[External] : Re: premain: Possible solutions to use runtime G1 region grain size in AOT code (JDK-8335440)

Thu Aug 15 10:18:06 UTC 2024

On 15/08/2024 00:50, Vladimir Kozlov wrote:
> Do we really need AOTRuntimeConstants instance be a stub in CodeCache?
> Looking on this code and I think this complicate implementation if use 
> ExternalAddress relocation anyway. Can it be static instance in 
> SCCache.cpp which we initialize the same way as in current changes?

Yes, you are right: we don't need the AOTRuntimeConstants struct to be 
embedded in the cache if we are using an ExternalRelocation. The initial 
idea for doing that was because it provides a 32-bit bound on the offset 
from any struct field to a corresponding field load (lea). That would 
allow us to use PC-relative loads of the field addresses -- which saves 
instruction footprint on AArch64, possibly also on x86? However, we can 
only do that if we also implement a new relocation (which seems 
unnecessary).

So, we will redefine the AOTRuntimeConstants struct as a C++ static field.
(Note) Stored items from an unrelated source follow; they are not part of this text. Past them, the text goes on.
Calculated properties

CsZn₂GeP₃ (Ama2) (temperature: 300) was studied in Boltzmann equation in PET-MAD, on a structure that the potential relaxed and DFT didn't, where its orientationally averaged κph at T = 300 K from the BTE with MLIP force constants equals 7.49 W m-1 K-1, its κL along the highest-κL direction (BTE, MLIP, 300 K) equals 7.95 W m-1 K-1, its LTC in the most thermally resistive direction at 300 K from the phonon Boltzmann equation with MLIP force constants equals 6.83 W m-1 K-1, its κph anisotropy ratio (max/min, 300 K, MLFF + BTE) equals 1.16, its κL,avg (300 K, isotopically pure, BTE, MLIP) equals 7.59 W m-1 K-1 and its mean relative phonon linewidth at 300 K (BTE, machine-learning potential) equals 1.26 %.
Be6GeO8 (P-42m) (temperature: 300) was studied in Boltzmann equation in PET-MAD, on a structure that the potential relaxed and DFT didn't, where its orientationally averaged κph at T = 300 K from the BTE with MLIP force constants equals 64.44 W m-1 K-1, its κL along the highest-κL direction (BTE, MLIP, 300 K) equals 70.80 W m-1 K-1, its LTC in the most thermally resistive direction at 300 K from the phonon Boltzmann equation with MLIP force constants equals 51.71 W m-1 K-1, its κph anisotropy ratio (max/min, 300 K, MLFF + BTE) equals 1.37, its κL,avg (300 K, isotopically pure, BTE, MLIP) equals 67.87 W m-1 K-1 and its mean relative phonon linewidth at 300 K (BTE, machine-learning potential) equals 0.31 %.
Within Boltzmann equation in PET-MAD, on a structure that the potential relaxed and DFT didn't, MgAl₄As₄Se (I4̄) (temperature: 300) is found to have an orientationally averaged κph at T = 300 K from the BTE with MLIP force constants of 26.41 W m-1 K-1, a κL along the highest-κL direction (BTE, MLIP, 300 K) of 26.79 W m-1 K-1, a LTC in the most thermally resistive direction at 300 K from the phonon Boltzmann equation with MLIP force constants of 25.64 W m-1 K-1, a κph anisotropy ratio (max/min, 300 K, MLFF + BTE) of 1.04, a κL,avg (300 K, isotopically pure, BTE, MLIP) of 26.79 W m-1 K-1 and a mean relative phonon linewidth at 300 K (BTE, machine-learning potential) of 0.62 %.
CsPuO4 (P21/c) (temperature: 300) was studied in Boltzmann equation in PET-OMat, on a structure that the potential relaxed and DFT didn't (remark: without scattering by spins), where its orientationally averaged κph at T = 300 K from the BTE with MLIP force constants equals 1.08 W m-1 K-1, its κL along the highest-κL direction (BTE, MLIP, 300 K) equals 1.50 W m-1 K-1, its LTC in the most thermally resistive direction at 300 K from the phonon Boltzmann equation with MLIP force constants equals 0.34 W m-1 K-1, its κph anisotropy ratio (max/min, 300 K, MLFF + BTE) equals 4.42, its κL,avg (300 K, isotopically pure, BTE, MLIP) equals 1.08 W m-1 K-1 and its aa component of the lattice thermal conductivity tensor at 300 K (phonon Boltzmann equation, ML interatomic potential) equals 0.34 W m-1 K-1.
ZnMnSnN3 (C222) (temperature: 300) was studied in Boltzmann equation in PET-OMat, on a structure that the potential relaxed and DFT didn't (remark: without scattering by spins), where its orientationally averaged κph at T = 300 K from the BTE with MLIP force constants equals 14.92 W m-1 K-1, its κL along the highest-κL direction (BTE, MLIP, 300 K) equals 16.73 W m-1 K-1, its LTC in the most thermally resistive direction at 300 K from the phonon Boltzmann equation with MLIP force constants equals 12.36 W m-1 K-1, its κph anisotropy ratio (max/min, 300 K, MLFF + BTE) equals 1.35, its κL,avg (300 K, isotopically pure, BTE, MLIP) equals 15.58 W m-1 K-1 and its aa component of the lattice thermal conductivity tensor at 300 K (phonon Boltzmann equation, ML interatomic potential) equals 16.73 W m-1 K-1.
Cs₃InSb₂ (Ibam) (temperature: 300) was studied in Boltzmann equation in PET-MAD, on a structure that the potential relaxed and DFT didn't, where its orientationally averaged κph at T = 300 K from the BTE with MLIP force constants equals 0.39 W m-1 K-1, its κL along the highest-κL direction (BTE, MLIP, 300 K) equals 0.53 W m-1 K-1, its LTC in the most thermally resistive direction at 300 K from the phonon Boltzmann equation with MLIP force constants equals 0.27 W m-1 K-1, its κph anisotropy ratio (max/min, 300 K, MLFF + BTE) equals 1.99, its κL,avg (300 K, isotopically pure, BTE, MLIP) equals 0.39 W m-1 K-1 and its mean relative phonon linewidth at 300 K (BTE, machine-learning potential) equals 3.80 %.
Ca₂Pt₃O₈ (R3̄m) (temperature: 300) was studied in Boltzmann equation in PET-MAD, on a structure that the potential relaxed and DFT didn't, where its orientationally averaged κph at T = 300 K from the BTE with MLIP force constants equals 21.83 W m-1 K-1, its κL along the highest-κL direction (BTE, MLIP, 300 K) equals 26.04 W m-1 K-1, its LTC in the most thermally resistive direction at 300 K from the phonon Boltzmann equation with MLIP force constants equals 13.40 W m-1 K-1, its κph anisotropy ratio (max/min, 300 K, MLFF + BTE) equals 1.94, its κL,avg (300 K, isotopically pure, BTE, MLIP) equals 22.05 W m-1 K-1 and its mean relative phonon linewidth at 300 K (BTE, machine-learning potential) equals 0.78 %.
ZnPt₃O₇ (Pmn2₁) (temperature: 300) was studied in Boltzmann equation in PET-MAD, on a structure that the potential relaxed and DFT didn't, where its orientationally averaged κph at T = 300 K from the BTE with MLIP force constants equals 23.68 W m-1 K-1, its κL along the highest-κL direction (BTE, MLIP, 300 K) equals 49.76 W m-1 K-1, its LTC in the most thermally resistive direction at 300 K from the phonon Boltzmann equation with MLIP force constants equals 10.09 W m-1 K-1, its κph anisotropy ratio (max/min, 300 K, MLFF + BTE) equals 4.93, its κL,avg (300 K, isotopically pure, BTE, MLIP) equals 24.21 W m-1 K-1 and its mean relative phonon linewidth at 300 K (BTE, machine-learning potential) equals 0.60 %.
HoS₂ (P1̄) (temperature: 300) was studied in Boltzmann equation in PET-OMat, on a structure that the potential relaxed and DFT didn't, where its orientationally averaged κph at T = 300 K from the BTE with MLIP force constants equals 3.25 W m-1 K-1, its κL along the highest-κL direction (BTE, MLIP, 300 K) equals 4.27 W m-1 K-1, its LTC in the most thermally resistive direction at 300 K from the phonon Boltzmann equation with MLIP force constants equals 1.82 W m-1 K-1, its κph anisotropy ratio (max/min, 300 K, MLFF + BTE) equals 2.35, its κL,avg (300 K, isotopically pure, BTE, MLIP) equals 3.27 W m-1 K-1 and its mean relative phonon linewidth at 300 K (BTE, machine-learning potential) equals 2.75 %.
Within Boltzmann equation in PET-OMat, on a structure that the potential relaxed and DFT didn't, AlTiSiO5 (Pnma) (temperature: 300) (remark: without scattering by spins) is found to have an orientationally averaged κph at T = 300 K from the BTE with MLIP force constants of 7.03 W m-1 K-1, a κL along the highest-κL direction (BTE, MLIP, 300 K) of 8.72 W m-1 K-1, a LTC in the most thermally resistive direction at 300 K from the phonon Boltzmann equation with MLIP force constants of 5.65 W m-1 K-1, a κph anisotropy ratio (max/min, 300 K, MLFF + BTE) of 1.54, a κL,avg (300 K, isotopically pure, BTE, MLIP) of 7.06 W m-1 K-1 and an aa component of the lattice thermal conductivity tensor at 300 K (phonon Boltzmann equation, ML interatomic potential) of 5.65 W m-1 K-1.
Within Boltzmann equation in PET-MAD, on a structure that the potential relaxed and DFT didn't, ZnGa₂HfN₄ (Pmn2₁) (temperature: 300) is found to have an orientationally averaged κph at T = 300 K from the BTE with MLIP force constants of 41.18 W m-1 K-1, a κL along the highest-κL direction (BTE, MLIP, 300 K) of 44.72 W m-1 K-1, a LTC in the most thermally resistive direction at 300 K from the phonon Boltzmann equation with MLIP force constants of 39.39 W m-1 K-1, a κph anisotropy ratio (max/min, 300 K, MLFF + BTE) of 1.14, a κL,avg (300 K, isotopically pure, BTE, MLIP) of 43.84 W m-1 K-1 and a mean relative phonon linewidth at 300 K (BTE, machine-learning potential) of 0.43 %.
LiAgIn2Te4 (I-4) (temperature: 300) was studied in Boltzmann equation in PET-MAD, on a structure that the potential relaxed and DFT didn't, where its orientationally averaged κph at T = 300 K from the BTE with MLIP force constants equals 2.74 W m-1 K-1, its κL along the highest-κL direction (BTE, MLIP, 300 K) equals 2.76 W m-1 K-1, its LTC in the most thermally resistive direction at 300 K from the phonon Boltzmann equation with MLIP force constants equals 2.71 W m-1 K-1, its κph anisotropy ratio (max/min, 300 K, MLFF + BTE) equals 1.02, its κL,avg (300 K, isotopically pure, BTE, MLIP) equals 2.76 W m-1 K-1 and its mean relative phonon linewidth at 300 K (BTE, machine-learning potential) equals 2.14 %.
VOF (Pnma) (temperature: 300) was studied in Boltzmann equation in PET-OMat, on a structure that the potential relaxed and DFT didn't, where its orientationally averaged κph at T = 300 K from the BTE with MLIP force constants equals 12.64 W m-1 K-1, its κL along the highest-κL direction (BTE, MLIP, 300 K) equals 23.00 W m-1 K-1, its LTC in the most thermally resistive direction at 300 K from the phonon Boltzmann equation with MLIP force constants equals 6.36 W m-1 K-1, its κph anisotropy ratio (max/min, 300 K, MLFF + BTE) equals 3.62, its κL,avg (300 K, isotopically pure, BTE, MLIP) equals 12.64 W m-1 K-1 and its mean relative phonon linewidth at 300 K (BTE, machine-learning potential) equals 1.62 %.
Within Boltzmann equation in PET-MAD, on a structure that the potential relaxed and DFT didn't, NaAuO₂ (C2/m) (temperature: 300) is found to have an orientationally averaged κph at T = 300 K from the BTE with MLIP force constants of 15.66 W m-1 K-1, a κL along the highest-κL direction (BTE, MLIP, 300 K) of 37.98 W m-1 K-1, a LTC in the most thermally resistive direction at 300 K from the phonon Boltzmann equation with MLIP force constants of 3.24 W m-1 K-1, a κph anisotropy ratio (max/min, 300 K, MLFF + BTE) of 11.73, a κL,avg (300 K, isotopically pure, BTE, MLIP) of 15.68 W m-1 K-1 and a mean relative phonon linewidth at 300 K (BTE, machine-learning potential) of 2.84 %.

> I do not understand why you have concern about having separate 
> relocation for each constant in AOTRuntimeConstants. We have only 2 now. 
> Even they grow I don't think we will have a lot of them. Actually the 
> question: will it simplify code if each constant's address is treated as 
> separate and not offset in AOTRuntimeConstants? Instead of loading 
> AOTRuntimeConstants address and then adding offset we just load address 
> of constant.

Yes, you are right again: if we register the address of every field in 
the struct in the SCC address table then that will simplify the back end 
code. I was not sure how much we wanted to rely on address table 
registration but given that we *are* reliant on it just now then we 
might as well have the benefit.

So, we will do the extra registration and limit the back end changes to 
detect ConP occurrences in the AOTRuntimeConstants range and load them 
using an ExternalAddress reloc.

> I don't understand question about C1 (I am not familiar with it). What 
> it generates for shifts now? Why you need 3-operand shift?

I'm not sure '3-operand' is the right term to use to describe what is at 
stake here. It's really about the kind of operand rather than their 
number. The current region/card shift operations employ an immediate 
shift count. The AOT region/card shift operations need to be fed the 
shift count via a register (the target of the constant load).
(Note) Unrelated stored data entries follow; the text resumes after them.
Computed values

Calculations on a surface Zr atom (bonded to 6 O, and to N of the adsorbate; 1.5 Å below the adsorbate-free surface's top heavy atom) beside intact adsorbed pyridine on hydroxylated monoclinic ZrO2 (-111) facet with 4.5 μ-OH groups per nm² (θ = 0.75 nm⁻²) with PBEsol ΔSCF on r²SCAN+rVV10 geometries (remark: its lab check passed, but had no case like this; less sure for a transition metal in a compound) yield a core-level Zr 3d5/2 binding-energy shift (relative to the substrate's own line) of -0.20 eV.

We ran TASK on V$_{2}$MoO$_{8}$ (space group No. 35) and found that its directionally averaged hole effective mass (harmonic mean) is 1.993 m_0.
When InGaO$_{3}$ (space group No. 36) ((010) in-plane biaxial strain of -1%) is calculated with r2SCAN+D3(BJ), the directionally averaged hole effective mass (harmonic mean) is 1.456 m_0, the strain energy per atom is 2.158 meV/atom and the mean biaxial stress (tension positive) is -2.712 GPa.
{"formula": "Ga2O3 in the amorphous state", "case": "O atom (neighbours Ga at 1.82 Å (which has 4 O), Ga at 1.87 Å (5 O), Ga at 1.94 Å (5 O); 3.14 Å from the defect) at an O vacancy (charge +2; the missing O was bonded to 3 Ga; nearest metals Ga at 1.8 Å, Ga at 2.2 Å, Ga at 2.4 Å, Ga at 2.4 Å and Ga at 3.2 Å), 1 eV broadening, energies calibrated against the measured ZnO peak", "xc": "r2SCAN with a full core hole", "remark": "such values missed their lab check; a learned potential made the glass; includes a lasting rearrangement of the glass", "onset of the O K-edge absorption (where the cross-section reaches 0.25 Mb) [eV]": 532.82, "centroid of the O K-edge absorption (over 528 to 548 eV) [eV]": 539.10, "peak energy of the O K-edge absorption (1st of 2 peaks) [eV]": 534.9, "peak energy of the O K-edge absorption (2nd of 2 peaks) [eV]": 543.2}
{"formula": "amorphous In-Ga-O with In:Ga = 1:1", "case": "O atom (neighbours Ga at 1.86 Å (which has 4 O), In at 2.12 Å (5 O), In at 2.24 Å (6 O), In at 2.59 Å (6 O)), no defects, quench #2, broadening = 1 eV, energy calibrated to expt. ZnO peak", "xc": "r2SCAN with half a core hole", "remark": "such values missed their lab check; a learned potential made the glass", "onset of the O K-edge absorption (where the cross-section reaches 0.25 Mb) [eV]": 531.88, "centroid of the O K-edge absorption (over 528 to 548 eV) [eV]": 538.69, "peak energy of the O K-edge absorption (1st of 3 peaks) [eV]": 533.3, "peak energy of the O K-edge absorption (2nd of 3 peaks) [eV]": 537.4, "peak energy of the O K-edge absorption (3rd of 3 peaks) [eV]": 545.8}
{"formula": "amorphous oxide with a metal composition of In:Ga:Zn = 2:2:1", "case": "O atom (of a hydroxyl; neighbours Zn at 2.00 Å (which has 4 O), In at 2.18 Å (6 O); H at 0.976 Å; 0.98 Å from the defect) at interstitial H (charge +1; as a hydroxyl; nearest metals Zn at 2.4 Å, Zn at 2.4 Å, In at 2.7 Å, In at 3.4 Å and Ga at 3.5 Å), 1 eV broadening, energies calibrated against the measured ZnO peak", "xc": "r2SCAN with a full core hole", "remark": "such values missed their lab check; a learned potential made the glass", "onset of the O K-edge absorption (where the cross-section reaches 0.25 Mb) [eV]": 533.15, "centroid of the O K-edge absorption (over 528 to 548 eV) [eV]": 538.98, "peak energy of the O K-edge absorption (1st of 3 peaks) [eV]": 535.6, "peak energy of the O K-edge absorption (2nd of 3 peaks) [eV]": 538.1, "peak energy of the O K-edge absorption (3rd of 3 peaks) [eV]": 542.1}
{"formula": "amorphous In-Zn-O with In:Zn = 1:1", "case": "O atom (neighbours Zn at 1.93 Å (which has 4 O), Zn at 1.97 Å (3 O), In at 2.18 Å (5 O), In at 2.34 Å (5 O); 2.77 Å from the defect) at an O vacancy (charge 0; the missing O was bonded to 2 In and 1 Zn; nearest metals Zn at 1.7 Å, In at 1.7 Å, In at 2.1 Å, In at 3.2 Å and In at 3.4 Å), 1 eV broadening, energies calibrated against the measured ZnO peak", "xc": "LAK with a full core hole on r2SCAN geometries", "remark": "such values missed their lab check; a learned potential made the glass", "onset of the O K-edge absorption (where the cross-section reaches 0.25 Mb) [eV]": 531.52, "centroid of the O K-edge absorption (over 528 to 548 eV) [eV]": 538.43, "peak energy of the O K-edge absorption (1st of 4 peaks) [eV]": 533.2, "peak energy of the O K-edge absorption (2nd of 4 peaks) [eV]": 535.2, "peak energy of the O K-edge absorption (3rd of 4 peaks) [eV]": 537.6, "peak energy of the O K-edge absorption (4th of 4 peaks) [eV]": 543.4}
{"formula": "amorphous oxide with a metal composition of In:Ga:Zn = 3:1:2", "case": "O atom (neighbours Ga at 1.83 Å (which has 4 O), Ga at 2.02 Å (4 O), Zn at 2.12 Å (4 O), In at 2.14 Å (5 O); 1.69 Å from the defect) at an O vacancy (charge +2; the missing O was bonded to 1 In, 1 Ga and 2 Zn; nearest metals Ga at 1.9 Å, In at 2.4 Å, Zn at 2.4 Å, Zn at 2.9 Å and Zn at 3.0 Å), 1 eV broadening, energies calibrated against the measured ZnO peak", "xc": "r2SCAN with half a core hole", "remark": "such values missed their lab check; a learned potential made the glass; includes a lasting rearrangement of the glass", "onset of the O K-edge absorption (where the cross-section reaches 0.25 Mb) [eV]": 532.66, "centroid of the O K-edge absorption (over 528 to 548 eV) [eV]": 539.29, "peak energy of the O K-edge absorption (1st of 3 peaks) [eV]": 535.9, "peak energy of the O K-edge absorption (2nd of 3 peaks) [eV]": 540.9, "peak energy of the O K-edge absorption (3rd of 3 peaks) [eV]": 546.9}
{"formula": "amorphous oxide with a metal composition of In:Ga:Zn = 10:1:1", "case": "O atom (neighbours In at 2.06 Å (which has 5 O), In at 2.08 Å (6 O), In at 2.18 Å (5 O)), no defects, quench #3, broadening = 1 eV, energy calibrated to expt. ZnO peak", "xc": "r2SCAN with a full core hole", "remark": "such values missed their lab check; a learned potential made the glass", "onset of the O K-edge absorption (where the cross-section reaches 0.25 Mb) [eV]": 531.19, "centroid of the O K-edge absorption (over 528 to 548 eV) [eV]": 538.24, "peak energy of the O K-edge absorption (1st of 4 peaks) [eV]": 533.0, "peak energy of the O K-edge absorption (2nd of 4 peaks) [eV]": 535.9, "peak energy of the O K-edge absorption (3rd of 4 peaks) [eV]": 542.3, "peak energy of the O K-edge absorption (4th of 4 peaks) [eV]": 544.6}
{"formula": "amorphous oxide with a metal composition of In:Ga:Zn = 2:1:1", "case": "O atom (neighbours Zn at 2.00 Å (which has 4 O), Zn at 2.05 Å (4 O), In at 2.06 Å (5 O), Zn at 2.11 Å (4 O)), no defects, quench #3, broadening = 1 eV, energy calibrated to expt. ZnO peak", "xc": "r2SCAN with a full core hole", "remark": "such values missed their lab check; a learned potential made the glass", "onset of the O K-edge absorption (where the cross-section reaches 0.25 Mb) [eV]": 531.35, "centroid of the O K-edge absorption (over 528 to 548 eV) [eV]": 538.21, "peak energy of the O K-edge absorption (the only peak) [eV]": 535.1}
{"formula": "amorphous oxide with a metal composition of In:Ga:Zn = 1:3:6", "case": "O atom (neighbours Ga at 1.86 Å (which has 4 O), Ga at 1.98 Å (4 O), Zn at 2.06 Å (4 O), Zn at 2.08 Å (4 O); 3.01 Å from the defect) at an O vacancy (charge 0; the missing O was bonded to 2 Ga and 1 Zn; nearest metals Ga at 1.3 Å, Ga at 1.7 Å, Zn at 2.3 Å, Ga at 3.1 Å and Zn at 3.1 Å), 1 eV broadening, energies calibrated against the measured ZnO peak", "xc": "LAK with a full core hole on r2SCAN geometries", "remark": "such values missed their lab check; a learned potential made the glass", "onset of the O K-edge absorption (where the cross-section reaches 0.25 Mb) [eV]": 532.95, "centroid of the O K-edge absorption (over 528 to 548 eV) [eV]": 538.52, "peak energy of the O K-edge absorption (1st of 2 peaks) [eV]": 534.5, "peak energy of the O K-edge absorption (2nd of 2 peaks) [eV]": 538.3}
{"formula": "amorphous In-Ga-O with In:Ga = 3:1", "case": "O atom (neighbours In at 2.15 Å (which has 5 O), In at 2.16 Å (5 O), In at 2.30 Å (6 O), In at 2.33 Å (6 O); 1.95 Å from the defect) at an O vacancy (charge +2; the missing O was bonded to 4 In; nearest metals In at 2.0 Å, In at 2.2 Å, In at 2.3 Å, In at 3.0 Å and Ga at 3.2 Å), 1 eV broadening, energies calibrated against the measured ZnO peak", "xc": "LAK with a full core hole on r2SCAN geometries", "remark": "such values missed their lab check; a learned potential made the glass", "onset of the O K-edge absorption (where the cross-section reaches 0.25 Mb) [eV]": 530.98, "centroid of the O K-edge absorption (over 528 to 548 eV) [eV]": 538.27, "peak energy of the O K-edge absorption (1st of 3 peaks) [eV]": 532.5, "peak energy of the O K-edge absorption (2nd of 3 peaks) [eV]": 539.6, "peak energy of the O K-edge absorption (3rd of 3 peaks) [eV]": 546.7}
{"formula": "amorphous oxide with a metal composition of In:Ga:Zn = 5:1:6", "case": "O atom (neighbours Ga at 1.82 Å (which has 4 O), Zn at 1.90 Å (4 O), Zn at 1.95 Å (5 O)), no defects, quench #2, broadening = 1 eV, energy calibrated to expt. ZnO peak", "xc": "r2SCAN with half a core hole", "remark": "such values missed their lab check; a learned potential made the glass", "onset of the O K-edge absorption (where the cross-section reaches 0.25 Mb) [eV]": 532.12, "centroid of the O K-edge absorption (over 528 to 548 eV) [eV]": 539.01, "peak energy of the O K-edge absorption (1st of 2 peaks) [eV]": 534.5, "peak energy of the O K-edge absorption (2nd of 2 peaks) [eV]": 538.4}
{"formula": "amorphous In-Ga-Zn oxide (In:Ga:Zn = 1:1:4)", "case": "O atom (neighbours Ga at 1.82 Å (which has 4 O), Zn at 1.92 Å (4 O), In at 2.19 Å (6 O)), defect-free, quenched sample 2, 1 eV broadening, energy scale calibrated to ZnO's measured peak", "xc": "r2SCAN with half a core hole", "remark": "such values missed their lab check; a learned potential made the glass", "onset of the O K-edge absorption (where the cross-section reaches 0.25 Mb) [eV]": 531.81, "centroid of the O K-edge absorption (over 528 to 548 eV) [eV]": 538.59, "peak energy of the O K-edge absorption (1st of 3 peaks) [eV]": 534.4, "peak energy of the O K-edge absorption (2nd of 3 peaks) [eV]": 536.6, "peak energy of the O K-edge absorption (3rd of 3 peaks) [eV]": 538.6}
{"formula": "amorphous oxide with a metal composition of In:Ga:Zn = 3:1:1", "case": "O atom (neighbours Zn at 1.99 Å (which has 4 O), In at 2.14 Å (6 O), In at 2.23 Å (6 O), In at 2.35 Å (6 O)), no defects, quench #2, broadening = 1 eV, energy calibrated to expt. ZnO peak", "xc": "LAK with a full core hole on r2SCAN geometries", "remark": "such values missed their lab check; a learned potential made the glass", "onset of the O K-edge absorption (where the cross-section reaches 0.25 Mb) [eV]": 531.74, "centroid of the O K-edge absorption (over 528 to 548 eV) [eV]": 538.21, "peak energy of the O K-edge absorption (1st of 3 peaks) [eV]": 533.4, "peak energy of the O K-edge absorption (2nd of 3 peaks) [eV]": 537.2, "peak energy of the O K-edge absorption (3rd of 3 peaks) [eV]": 539.8}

C1 does currently generate shifts where the shift count is in a register 
but it only does so using the flavours of shift (sar/sal/shr/shl) that 
require the register to be ECX. It doesn't currently generate the 
alternative instructions (sarx/shlx/shrx) that accept a shift count in 
any register. I'm not 100% sure why but I think this is because not all 
CPUs implement them (they require CPUID feature BM2) or it may be to do 
with them setting/not setting flags.

Ashu is proposing adding support for these latter instructions to C1 so 
the barrier code does not have to pin the shift count to ECX. Do we 
care? Or can we live with the effect of pinning?
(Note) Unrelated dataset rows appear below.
Calculated properties

[r2SCAN+rVV10] Mg₃ScNi₄ (P4/mmm, #123), (110)-oriented surface, film 8.7 angstroms in thickness: work function = 4.0 eV
[PBEsol+D3] Ba5Bi2O2 (C2/m): calculated band gap = 1.0 eV
[DFT (PBEsol)] MoWCo3Pt4 (Cm): energy of mixing from W2Co3Pt4 and Mo2Co3Pt4 in the C2/m structure = -0.227 meV/atom, Poisson's ratio (Hill average) = 0.295, longitudinal speed of sound in a polycrystal = 5.227 km/s, transverse speed of sound in a polycrystal = 2.820 km/s, elastic Debye temperature = 393.8 K
[DFT (LDA)] Na₄SnSe₄ (P4̄2₁c, #114), (101)-oriented surface, film 10.8 angstroms in thickness: surface energy = 0.4 J/m²
[hybrid DFT (HSE06)] La₄GePTe₂ (P2/m, #10), Br_P center, on 1 of 4 sublattice sites: density of states within about 0.4 eV of the Fermi level = 0.309 states/eV per atom
[hybrid DFT (HSE06)] Sr5Ge2Sb (Fmmm), neutral Ge-on-Sb antisite, 32-atom cell, from the pure elements (remark: doubtful: it includes the strain energy of another functional's geometry): formation energy = 1.4 eV
[DFT (PBEsol)] V₂Ru₃Fe₃ (R3m, #160), Cu_Fe center (next to 1 Fe, 7 Ru and 6 V), on 1 of 12 sublattice sites: density of states within about 0.4 eV of the Fermi level = 0.828 states/eV per atom, spin polarisation near the Fermi level = -2.21 %, net spin moment of the cell = 31.11 μB, largest spin moment on one atom = 2.872 μB
[rVV10] HfZrV₂S₈ (C2/m, #12): magnetic moment = 0.2 μB per atom
[PBEsol+DMFT] MnCo₄Ga₅ (P4/mmm, #123): largest lasting moment of a d shell in the paramagnet = 2.364 μB, largest instantaneous moment of a d shell = 2.855 μB
[HSEsol] Au2Ag7InSn2 (P3m1), neutral N interstitial, 48-atom cell: density of states within about 0.4 eV of the Fermi level = 0.249 states/eV per atom
[DFT (r2SCAN)] TiMoC (I4₁md, #109), (110)-oriented surface, film 4.5 angstroms in thickness: density of states within about 0.2 eV of the Fermi level = 0.591 states/eV per atom
[DFT (r2SCAN)] CoNiZn₂ (Fm3̄m, #225), Pd_Ni center, on 1 of 8 sublattice sites: density of states within about 0.4 eV of the Fermi level = 0.663 states/eV per atom
[BLYP] α-Sn (Fd-3m), Fe substituting for Sn, 6.25% Fe: density of states within about 0.4 eV of the Fermi level = 0.514 states/eV per atom, net spin moment of the cell = 3.304 μB, largest spin moment on one atom = 2.897 μB
[r2SCAN+SOC] SrAuZn₃ (I4mm, #107), neutral Bᵢ center, 25-atom cell, chemical potentials of the pure elements: formation energy = 1.5 eV
[HISS] TiTaNiAu (P4mm, #99), (110)-oriented surface, film 6.7 angstroms in thickness: density of states within about 0.2 eV of the Fermi level = 0.464 states/eV per atom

> Code style: I noticed and aarch64.ad still using old stile of 
> instructions definition using `enc_class`. We don't do this any more (at 
> least in x86*.ad) when we adding new instructions with one 
> implementation. Please use `ins_encode %{ %}` in such cases.

Sure, we will fix that.

> I think, if you need additional register you should push/pop to 
> guarantee we don't stomp over some used value.
Ok, we will play safe and do that.

One final comment: Much of this discussion is going to be side-stepped 
by the G1 late barrier implementation that is currently working its way 
into mainline. That will remove the need to inject barrier IR subgraphs 
into the C1 and C2 IR graphs and eliminate most (all?) of the associated 
C2 reduction rules from the ad files. I think we should still update the 
patch to accommodate the feedback above. We can simplify it further once 
the G1 changes come in from mainline and pursue in parallel the idea of 
accommodating changes to oop encodings using this model.

regards,

Andrew Dinn
-----------